_EXTRACTED TEXT_:

Email teams should use whatever influence they have to improve their company’s returns policy.
If they work for a firm that ignores the customer journey past the point of purchase, they will be “missing out on critical opportunities to build trust and boost customer retention,” says Aaron Schwartz, president of Loop.
Loop found in a survey that 57% of shoppers are willing to abandon a brand that provides a poor post-purchase experience.
However, 97% feel that brands with flexible returns policies care more about their customer base.
Moreover, 96% of consumers read a retailer’s return policies before making an online purchase. And 54% are unlikely to buy from a brand that doesn’t offer free returns.
But many brands view customer returns merely as a cost center, Loop says.
Here are some of the problem areas. For one, many consumers would rather eat the cost of a bad purchase rather than get bogged down with a confusing or time-intensive returns policy. For 45%, a price point of $50 or less would discourage them from bothering.
Why don’t some consumers bother with returns? The top five reasons are:
How do they want returns to work? According to Loop, 42% of shoppers prefer to drop returned items off at a shipping partner like UPS or FedEx.
In addition, 24% would choose at-home, product pick-up. And 18% would rather return products directly to a retailer’s storefront.
Returns can be used as a loyalty builder — indeed, 87% of shoppers say post-purchase incentives would make them more likely to buy for the first time.
What type of incentives? For 52%, it’s value product discounts, and for 41% coupons for future purchases or in-store credit. And 34% would welcome value coupons for future purchases — or in-store credit. And 34% desire an unlimited returns window.
Email marketing can be a critical part of the returns policies, given the need for notifications and other messaging. Such emails can also be used to upsell and cross-sell.
On another front, 56% of consumers care about the environmental impact of returns. And 33% have opted out of returning a product because of the potential environmental impact. Only 20% ignore this concern.
This is happening at a time of intense competition for consumers' dollars. Of the consumers polled, 80% are cutting back on non-essential purchases.

_INSTRUCTIONS TO FOLLOW_:
Using the text on retail returns policies, answer these briefly:
(a) What position does Aaron Schwartz hold at Loop?
(b) What share of shoppers prefer to drop returned items off at a shipping partner like UPS or FedEx?
(c) What percentage of the consumers polled are cutting back on non-essential purchases?

_DATASET CONTENT_:
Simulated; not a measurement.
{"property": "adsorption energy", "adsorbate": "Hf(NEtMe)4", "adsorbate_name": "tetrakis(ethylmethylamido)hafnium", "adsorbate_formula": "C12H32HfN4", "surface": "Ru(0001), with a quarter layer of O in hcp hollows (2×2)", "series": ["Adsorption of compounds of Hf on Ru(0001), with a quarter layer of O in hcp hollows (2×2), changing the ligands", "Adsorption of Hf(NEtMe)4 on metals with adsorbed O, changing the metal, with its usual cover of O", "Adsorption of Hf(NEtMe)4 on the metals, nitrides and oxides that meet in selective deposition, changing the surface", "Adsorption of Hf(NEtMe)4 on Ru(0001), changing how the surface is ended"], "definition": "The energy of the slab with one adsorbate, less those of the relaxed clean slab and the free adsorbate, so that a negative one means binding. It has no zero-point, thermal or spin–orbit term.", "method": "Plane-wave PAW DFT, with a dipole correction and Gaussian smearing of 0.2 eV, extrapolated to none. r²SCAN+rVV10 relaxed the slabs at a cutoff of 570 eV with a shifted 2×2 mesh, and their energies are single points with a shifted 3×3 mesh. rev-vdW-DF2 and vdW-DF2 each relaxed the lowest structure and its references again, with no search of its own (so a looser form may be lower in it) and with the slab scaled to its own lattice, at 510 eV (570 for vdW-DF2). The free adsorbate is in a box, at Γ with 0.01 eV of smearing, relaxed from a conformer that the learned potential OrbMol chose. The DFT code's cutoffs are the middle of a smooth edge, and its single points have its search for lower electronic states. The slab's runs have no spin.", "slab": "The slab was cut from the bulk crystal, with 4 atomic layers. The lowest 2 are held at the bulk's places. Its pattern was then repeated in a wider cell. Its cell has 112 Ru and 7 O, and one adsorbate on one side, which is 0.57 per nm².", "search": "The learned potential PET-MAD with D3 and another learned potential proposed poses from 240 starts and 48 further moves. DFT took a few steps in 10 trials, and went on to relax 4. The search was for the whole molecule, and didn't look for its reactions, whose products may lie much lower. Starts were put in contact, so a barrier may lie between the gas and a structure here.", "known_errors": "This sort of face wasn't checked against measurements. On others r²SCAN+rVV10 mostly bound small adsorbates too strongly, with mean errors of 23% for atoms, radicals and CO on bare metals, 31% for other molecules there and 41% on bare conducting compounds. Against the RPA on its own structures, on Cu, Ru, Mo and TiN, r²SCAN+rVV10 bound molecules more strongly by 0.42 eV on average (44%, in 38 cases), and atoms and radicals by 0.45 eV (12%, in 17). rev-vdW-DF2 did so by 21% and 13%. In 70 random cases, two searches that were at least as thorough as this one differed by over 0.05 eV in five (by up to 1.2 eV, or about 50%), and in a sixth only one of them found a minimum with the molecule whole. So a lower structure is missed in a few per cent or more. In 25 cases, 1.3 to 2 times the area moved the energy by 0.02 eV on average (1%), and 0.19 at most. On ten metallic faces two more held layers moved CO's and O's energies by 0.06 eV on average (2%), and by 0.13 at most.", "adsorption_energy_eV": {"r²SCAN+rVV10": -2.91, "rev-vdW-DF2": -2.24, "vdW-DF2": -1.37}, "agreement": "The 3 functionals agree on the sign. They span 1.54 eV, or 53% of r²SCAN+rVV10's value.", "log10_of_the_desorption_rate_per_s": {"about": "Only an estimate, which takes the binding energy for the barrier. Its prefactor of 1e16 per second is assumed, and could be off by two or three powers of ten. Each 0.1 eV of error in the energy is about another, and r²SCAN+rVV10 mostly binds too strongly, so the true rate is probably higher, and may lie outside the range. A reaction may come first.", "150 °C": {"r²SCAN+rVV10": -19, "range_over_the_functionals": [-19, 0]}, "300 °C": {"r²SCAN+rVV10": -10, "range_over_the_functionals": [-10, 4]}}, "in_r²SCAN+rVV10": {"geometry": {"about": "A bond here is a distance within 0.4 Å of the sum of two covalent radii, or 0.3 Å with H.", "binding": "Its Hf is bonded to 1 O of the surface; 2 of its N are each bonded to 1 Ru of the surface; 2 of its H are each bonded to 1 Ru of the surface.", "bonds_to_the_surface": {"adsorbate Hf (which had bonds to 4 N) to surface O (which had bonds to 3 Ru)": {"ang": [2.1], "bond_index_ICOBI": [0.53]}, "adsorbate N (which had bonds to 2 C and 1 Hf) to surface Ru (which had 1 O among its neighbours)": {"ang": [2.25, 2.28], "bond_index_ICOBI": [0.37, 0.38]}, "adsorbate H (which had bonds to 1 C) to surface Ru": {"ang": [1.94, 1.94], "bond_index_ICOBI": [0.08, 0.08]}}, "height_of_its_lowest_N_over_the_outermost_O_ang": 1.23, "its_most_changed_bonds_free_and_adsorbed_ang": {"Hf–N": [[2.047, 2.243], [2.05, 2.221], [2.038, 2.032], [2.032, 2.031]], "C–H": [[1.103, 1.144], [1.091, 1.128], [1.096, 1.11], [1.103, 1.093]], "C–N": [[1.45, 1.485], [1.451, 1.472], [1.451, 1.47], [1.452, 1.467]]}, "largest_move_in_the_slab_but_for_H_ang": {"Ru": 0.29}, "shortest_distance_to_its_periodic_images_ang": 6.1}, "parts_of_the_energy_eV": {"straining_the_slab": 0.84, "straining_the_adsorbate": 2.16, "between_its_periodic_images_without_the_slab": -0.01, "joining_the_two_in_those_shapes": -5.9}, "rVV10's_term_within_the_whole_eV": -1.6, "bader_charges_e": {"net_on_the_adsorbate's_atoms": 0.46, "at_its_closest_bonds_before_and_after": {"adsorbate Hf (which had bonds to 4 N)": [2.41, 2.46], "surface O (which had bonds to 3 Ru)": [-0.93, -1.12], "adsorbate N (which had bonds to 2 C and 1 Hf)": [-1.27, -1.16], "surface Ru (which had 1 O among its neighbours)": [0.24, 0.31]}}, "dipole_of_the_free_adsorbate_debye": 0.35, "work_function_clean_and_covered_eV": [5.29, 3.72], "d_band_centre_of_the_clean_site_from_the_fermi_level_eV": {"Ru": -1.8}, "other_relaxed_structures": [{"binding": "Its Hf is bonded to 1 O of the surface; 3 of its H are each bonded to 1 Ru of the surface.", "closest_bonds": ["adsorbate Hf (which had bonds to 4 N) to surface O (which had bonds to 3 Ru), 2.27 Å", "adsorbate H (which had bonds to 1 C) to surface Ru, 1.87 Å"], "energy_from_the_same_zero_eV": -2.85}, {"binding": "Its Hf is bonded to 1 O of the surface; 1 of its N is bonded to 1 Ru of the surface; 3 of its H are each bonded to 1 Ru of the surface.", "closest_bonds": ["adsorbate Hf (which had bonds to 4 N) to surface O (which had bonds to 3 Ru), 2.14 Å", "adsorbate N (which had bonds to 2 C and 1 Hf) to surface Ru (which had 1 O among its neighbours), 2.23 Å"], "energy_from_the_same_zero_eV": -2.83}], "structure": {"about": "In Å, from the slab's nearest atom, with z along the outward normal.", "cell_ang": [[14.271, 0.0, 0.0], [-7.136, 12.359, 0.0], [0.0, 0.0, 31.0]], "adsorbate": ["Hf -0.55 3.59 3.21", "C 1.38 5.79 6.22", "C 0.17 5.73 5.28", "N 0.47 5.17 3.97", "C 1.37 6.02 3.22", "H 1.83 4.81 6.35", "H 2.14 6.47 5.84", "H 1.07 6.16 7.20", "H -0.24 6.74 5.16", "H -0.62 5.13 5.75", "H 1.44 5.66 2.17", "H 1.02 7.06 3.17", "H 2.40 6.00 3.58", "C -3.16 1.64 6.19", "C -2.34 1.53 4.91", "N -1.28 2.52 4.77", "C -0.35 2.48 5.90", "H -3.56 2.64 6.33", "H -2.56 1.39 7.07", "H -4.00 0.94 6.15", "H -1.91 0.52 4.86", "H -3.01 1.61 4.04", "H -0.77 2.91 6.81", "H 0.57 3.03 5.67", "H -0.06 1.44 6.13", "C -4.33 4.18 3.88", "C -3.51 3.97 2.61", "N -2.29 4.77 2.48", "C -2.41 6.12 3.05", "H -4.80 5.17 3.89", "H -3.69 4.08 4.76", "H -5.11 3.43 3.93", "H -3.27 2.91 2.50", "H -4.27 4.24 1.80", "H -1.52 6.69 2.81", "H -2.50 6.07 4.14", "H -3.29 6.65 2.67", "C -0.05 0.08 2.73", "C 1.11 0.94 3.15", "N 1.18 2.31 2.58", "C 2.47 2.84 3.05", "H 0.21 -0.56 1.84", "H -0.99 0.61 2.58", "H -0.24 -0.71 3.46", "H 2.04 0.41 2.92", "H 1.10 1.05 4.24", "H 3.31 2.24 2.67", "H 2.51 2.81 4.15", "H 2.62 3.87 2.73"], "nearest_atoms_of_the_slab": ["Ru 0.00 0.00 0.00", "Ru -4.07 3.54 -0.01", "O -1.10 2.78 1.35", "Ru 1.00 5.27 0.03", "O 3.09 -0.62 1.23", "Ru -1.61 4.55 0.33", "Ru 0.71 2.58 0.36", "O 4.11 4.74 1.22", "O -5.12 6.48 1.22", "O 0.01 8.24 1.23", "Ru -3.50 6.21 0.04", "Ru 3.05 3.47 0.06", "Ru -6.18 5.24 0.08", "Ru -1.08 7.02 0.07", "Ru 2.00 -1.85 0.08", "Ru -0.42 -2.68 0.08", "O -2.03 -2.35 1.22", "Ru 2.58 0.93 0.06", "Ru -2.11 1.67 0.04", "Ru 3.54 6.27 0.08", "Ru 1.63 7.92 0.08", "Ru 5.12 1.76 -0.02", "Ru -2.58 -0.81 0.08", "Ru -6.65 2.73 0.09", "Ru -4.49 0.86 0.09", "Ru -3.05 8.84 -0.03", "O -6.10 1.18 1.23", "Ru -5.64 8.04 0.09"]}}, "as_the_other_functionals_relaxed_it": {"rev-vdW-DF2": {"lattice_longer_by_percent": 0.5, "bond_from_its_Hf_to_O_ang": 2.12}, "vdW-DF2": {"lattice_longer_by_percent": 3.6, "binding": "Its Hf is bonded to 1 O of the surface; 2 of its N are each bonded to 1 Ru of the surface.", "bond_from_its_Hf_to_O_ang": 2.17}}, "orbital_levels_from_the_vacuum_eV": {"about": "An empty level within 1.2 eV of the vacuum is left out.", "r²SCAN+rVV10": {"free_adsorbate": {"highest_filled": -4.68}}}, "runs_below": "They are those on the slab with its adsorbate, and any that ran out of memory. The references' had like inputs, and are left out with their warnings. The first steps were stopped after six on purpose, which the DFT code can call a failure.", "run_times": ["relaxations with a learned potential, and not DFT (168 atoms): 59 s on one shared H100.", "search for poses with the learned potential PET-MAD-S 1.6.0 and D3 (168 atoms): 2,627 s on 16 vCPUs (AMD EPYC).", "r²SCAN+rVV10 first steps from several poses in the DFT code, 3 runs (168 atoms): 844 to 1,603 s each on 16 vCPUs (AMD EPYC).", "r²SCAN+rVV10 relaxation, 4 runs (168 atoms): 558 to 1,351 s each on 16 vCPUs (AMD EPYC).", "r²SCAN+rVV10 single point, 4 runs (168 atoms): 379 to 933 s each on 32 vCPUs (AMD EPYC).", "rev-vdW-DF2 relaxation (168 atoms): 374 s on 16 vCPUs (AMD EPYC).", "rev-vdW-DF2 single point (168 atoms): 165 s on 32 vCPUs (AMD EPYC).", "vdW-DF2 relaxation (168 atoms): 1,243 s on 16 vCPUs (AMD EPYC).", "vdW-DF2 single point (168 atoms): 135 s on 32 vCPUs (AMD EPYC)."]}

_REPLY_:
(a) President
(b) 42%
(c) 80%